Large passenger ships are usually composed of multideck plated grillage structures constructed from welded and assembled plates and sections. Differing from conventional ships, to meet the requirements of dense pipeline and cable arrangement as well as accommodation layout, the plated grillage is structured with a large span, high stiffener web height, and dense openings [1,2]. In addition, to reduce the weight, the plated grillage in the accommodation area is made of numerous thin plates, causing significant deformation during the welding process [3]. Structural specializations and welding deformations make the deformation behavior of such plated grillage structures complicated when subjected to vertical loads. Therefore, it is necessary to investigate the ultimate load-bearing capacity and deformation characteristics of welded combined opening plated grillage under deck load, taking into account the welding deformation and stress.

To investigate behaviors of the opening plate and girders, related scholars have made numerous explorations. For opening plates, Brown [4] first solved for the stress distribution around the perimeter of the opening using the conjugate load analysis method and investigated the effect of different opening shapes [5,6]. Later, with the evolution of computer hardware and the iteration of algorithms, finite element calculation methods were widely used. Shanmugam, Paik, and other scholars investigated the effects of opening shape, size, location, and loading method on the deformation behavior and ultimate load-bearing capacity with the aid of FEM, and summarized the designing equations [7,8,9,10,11,12]. As for the experiment, Saad-Eldden systematically investigated the effects of opening shape, size, reinforcement measure, cracking, and material corrosion on structural load-bearing capacity, and found that when the opening size is constant, small-size dense openings could alleviate the localized failure phenomenon occurring in large-size sparse openings [13,14,15,16,17,18].

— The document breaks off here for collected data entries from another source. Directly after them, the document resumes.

r2SCAN predicts that an Cu atom inserted into amorphous SiO2 (charge -1 e, most stable site in each amorphous cell, cell-averaged) (remark: this method missed its lab check; a learned potential made the glass) has a distance from Cu to its nearest atom of 1.83 Å.
r2SCAN predicts that an extra Cu atom in hydrogenated amorphous silicon, with 10% H (charge 0, mean over cells' lowest sites) (remark: this method missed its lab check; a learned potential made the glass; charge or spin leaves the guest in some cells) has a distance from Cu to its nearest atom of 2.31 Å.
r2SCAN gives interstitial Cu at the threading mixed (a+c) dislocation in GaN in P63mc, No. 186 (b = 1/3⟨11-23⟩, line direction [0001], slip plane (1-100), lowest-energy core found, one defect every 10.4 Å along the line) a distance from Cu to its nearest atom (at the core, charge +1) of 1.92 Å, a Löwdin charge of Cu (at the core, charge +1) of 1.10 e, a distance of its best site from the core's centre (charge +1) of 4.1 Å and an excess Voronoi volume of its best site in the clean core (charge +1) of 9.5 %.
r2SCAN gives an extra Cu atom in organosilicate glass (SiCOH) with CH2 as a quarter of its bridges (charge +2, mean over cells' lowest sites) (remark: this method missed its lab check; the glass is a bond-switching model; an electronic state is unsure) a distance from Cu to its nearest atom of 1.90 Å.
PBEsol predicts that substitutional Cu on the Ta site at the 1/2⟨111⟩ edge dislocation in Ta in Im-3m, No. 229 (Burgers vector b = 1/2⟨111⟩, ξ = ⟨112⟩, glide on (110), linear defect density of 1 per 8.0 Å) has a distance from Cu to its nearest atom (at the core) of 2.52 Å, a Löwdin charge of Cu (at the core) of 0.70 e, a distance of its best site from the core's centre of 1.3 Å and an excess Voronoi volume of its best site in the clean core of -3.2 %.
r2SCAN gives 90° Shockley partial dislocation with an Cu interstitial in Si in Fd-3m, No. 227 (Burgers vector 1/6⟨112⟩, line along ⟨110⟩, glide plane (111), core structure: glide set, with the double-period reconstruction, one defect per 15.4 Å of line) a distance from Cu to its nearest atom (in the bulk, charge +1) of 2.42 Å and a Löwdin charge of Cu (in the bulk, charge +1) of 0.88 e.
r2SCAN gives an additional Cu atom in organosilicate glass (SiCOH) containing one CH3 group for every three Si (charge 0 e, most stable site in each amorphous cell, cell-averaged) (remark: this method missed its lab check; the glass is a bond-switching model) a distance from Cu to its nearest atom of 1.90 Å.
r2SCAN predicts that an Cu atom inserted into amorphous Ta3N5 (charge +2 e, most stable site in each amorphous cell, cell-averaged) (remark: this method missed its lab check; a learned potential made the glass) has a distance from Cu to its nearest atom of 2.00 Å.
r2SCAN predicts that an Cu atom inserted into amorphous LaAlO3 (charge +1 e, most stable site in each amorphous cell, cell-averaged) (remark: this method missed its lab check; a learned potential made the glass) has a distance from Cu to its nearest atom of 1.83 Å.
r2SCAN predicts that an Cu atom inserted into amorphous SnO2 (charge +2 e, most stable site in each amorphous cell, cell-averaged) (remark: this method missed its lab check; a learned potential made the glass) has a distance from Cu to its nearest atom of 1.92 Å.
r2SCAN gives 90° Shockley partial dislocation with an Cu interstitial in Ge in Fd-3m, No. 227 (Burgers vector 1/6⟨112⟩, line along ⟨110⟩, glide plane (111), core structure: glide set, with the double-period reconstruction, one defect per 16.1 Å of line) a distance from Cu to its nearest atom (at the core, charge -1) of 2.29 Å, a Löwdin charge of Cu (at the core, charge -1) of 0.73 e, a distance of its best site from the core's centre (charge -1) of 4.4 Å and an excess Voronoi volume of its best site in the clean core (charge -1) of 2.2 %.
r2SCAN predicts that an extra Cu atom in amorphous Sc2O3 (charge +2, mean over cells' lowest sites) (remark: this method missed its lab check; a learned potential made the glass) has a distance from Cu to its nearest atom of 1.85 Å.
r2SCAN predicts that an Cu atom inserted into amorphous MgSiO3 (charge 0 e, most stable site in each amorphous cell, cell-averaged) (remark: this method missed its lab check; a learned potential made the glass) has a distance from Cu to its nearest atom of 1.96 Å.
r2SCAN predicts that an Cu atom inserted into amorphous TiO2 (charge +2 e, most stable site in each amorphous cell, cell-averaged) (remark: this method missed its lab check; a learned potential made the glass) has a distance from Cu to its nearest atom of 1.89 Å.
r2SCAN predicts that an extra Cu atom in amorphous InGaZnO4 (charge +2, mean over cells' lowest sites) (remark: this method missed its lab check; a learned potential made the glass) has a distance from Cu to its nearest atom of 1.89 Å.
r2SCAN predicts that an extra Cu atom in amorphous ZrO2 (charge +2, mean over cells' lowest sites) (remark: this method missed its lab check; a learned potential made the glass) has a distance from Cu to its nearest atom of 1.93 Å.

For the structural and more complex combined opening girders, scholars mostly used finite element simulation and experimental methods to explore deformation regulations and load-bearing characteristics. Sun et al. [19,20,21] used the FEM to investigate the failure modes of opening girders made of concrete under torsion, bending, and shear loads, and gave the corresponding reinforcement measures. Wang et al. [22] investigated the load-bearing capacity of steel hexagonal opening girders under vertical shear loads, revealing the deformation characteristics. As for the experiments, Zirakian et al. [23] carried out a load-bearing capacity experiment on hexagonal opening girders, compared the results with the Trahair formula [24], and gave suggestions for improvements for the formula generalization. Zhao et al. [2,25] designed an experimental device to carry out the ultimate load-bearing capacity of a ship’s opening girder structure under the combination of axial and vertical loads, and suggested adding a guard plate around the opening to improve the capacity of the opening region.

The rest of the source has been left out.